I am of the opinion that expecting the filesystem to be able to sustain
550MB/s is reasonable given that the underlying disk array can perform
sequential reads/writes at more than 1GB/s and has a reasonably large
amount of write back cache (512MB) on the RAID controller.
The use-case is essentially making use of the filesystem as an elastic
buffer for queues of messages. Under normal conditions all of the data
is received and then sent out within a fairly short period of time, but
sometimes there are receivers that are slow or offline which means that
the in memory buffers get filled and need to be spilled out to disk.
Many users of the system cycle this behaviour over the course of a single
day. They receive a lot of data during business hours, then process and
drain it over the course of the evening. Since everything is cyclic, and
reads are slow anyways, long term fragmentation of the filesystem isn't a
significant concern.
> I'm sure that are things we could do that would make things better for
> your workload (if you want to tell us in great detail exactly what the
> file/block allocation patterns are for your workload), and perhaps
> even better in general, but the challenge is making sure we don't
> regress for other workloads --- and this includes long-term
> fragmentation resistance. This is a hard problem. Kvetching about
> how it's so horrible just for you isn't really helpful for solving it.

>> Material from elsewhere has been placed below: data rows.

Experimentally, unstrained Sn2S3 (Pnma) has a volume of 23.34 Å³/atom (diffraction). According to rVV10, ottemannite Sn₂S₃ (biaxially strained by -1% in the (001) plane) has a V/N of 24.3 Å3/atom.
Experimentally, C5H3ClN2O2 (P1) at ambient pressure has a volume of 11.50 Å³/atom (100 K, diffraction). At the HSE06+D3(BJ) level, C₅H₃ClN₂O₂ (space group P1) (at a pressure of 6 GPa) shows a V/N of 9.2 Å3/atom.
According to rSCAN, TiSn3C4 (space group P3m1) has a harmonic mean of the directional hole effective masses of 0.438 m0.
At the HISS level, CuLaO (space group P4/nmm) (at the lattice parameters of LaAuO) shows a density of states within about 0.2 eV of the Fermi energy of 0.178 states/eV per atom.
According to PET-OMat-S (machine-learned potential), ordered Hf₁.₅Ti₀.₅Ge (space group Fmm2) has an incompressibility of 131 GPa.
In experiments on NH4Br (phase II, disordered cubic (CsCl type), P-43m), the highest zone-centre phonon is 3135 cm⁻¹ (single crystal, 300 K, F2 N-H stretch (nu3), highest Raman-active fundamental, Raman scattering). At the DFT (r2SCAN) level, NH₄Br (space group Imm2) (remark: doubtful: two programs disagree under PBEsol; without LO-TO splitting) shows a highest optical phonon frequency at Γ of 3444 cm^-1.
At the vdW-DF2 level, TiHf₂Se₆ (space group R3̄) shows a V/N of 27.1 Å3/atom.
According to DFT (r2SCAN), NiVSi (space group C2/m) (at the lattice parameters of TaNiSi) has a density of states within about 0.2 eV of the Fermi energy of 0.791 states/eV per atom, a polarization-averaged intraband plasma energy of 2.912 eV and a direction-averaged ρλ of 14.90 10⁻¹⁶ Ω m².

I'm kvetching mostly because the mballoc code is hugely complicated and
easy to break (and oh have I broken it). If you can point me in the right
direction for possible improvements that you think might improve mballoc,
I'll certainly give them a try. Hopefully the above descriptions of the
workload make it a bit easier to understand what's going on in the big
picture.
I also don't think this problem is limited to my particular use-case.
Any ext4 filesystem that is 7TB or more and gets up into the 80-90%
utilization will probably start exhibiting this problem. I do wonder if
it is at all possible to fix this issue without replacing the bitmaps used
to track free space with something better suited to the task on such large
filesystems. Pulling in hundreds of megabytes of bitmap blocks is always
going to hurt. Fixing that would mean either compressing the bitmaps into
something that can be read more quickly, or wholesale replacement of the
bitmaps with something else.
> (BTW, one of the problems is that ext4_mb_normalize_request caps large
> allocations so that we use the same goal length for multiple passes as
> we search for good block groups. We might want to use the original
> goal length --- so long as it is less than 32768 blocks --- for the
> first scan, or at least for goal lengths which are powers of two. So
> if your application is regularly allocating files which are exactly
> 8MB, there are probably some optimizations that we could apply. But
> if they aren't exactly 8MB, life gets a bit trickier.)
And sadly, they're not always 8MB. If there's anything I can do on the
application side to make the filesystem's life easier, I would happily
do so, but we're already doing fallocate() and making the writes in a
single write() operation. There's not much more I can think of that's
low hanging fruit.
Cheers,
-ben
> Regards,
>
> - Ted
--
"Thought is the essence of where you are now."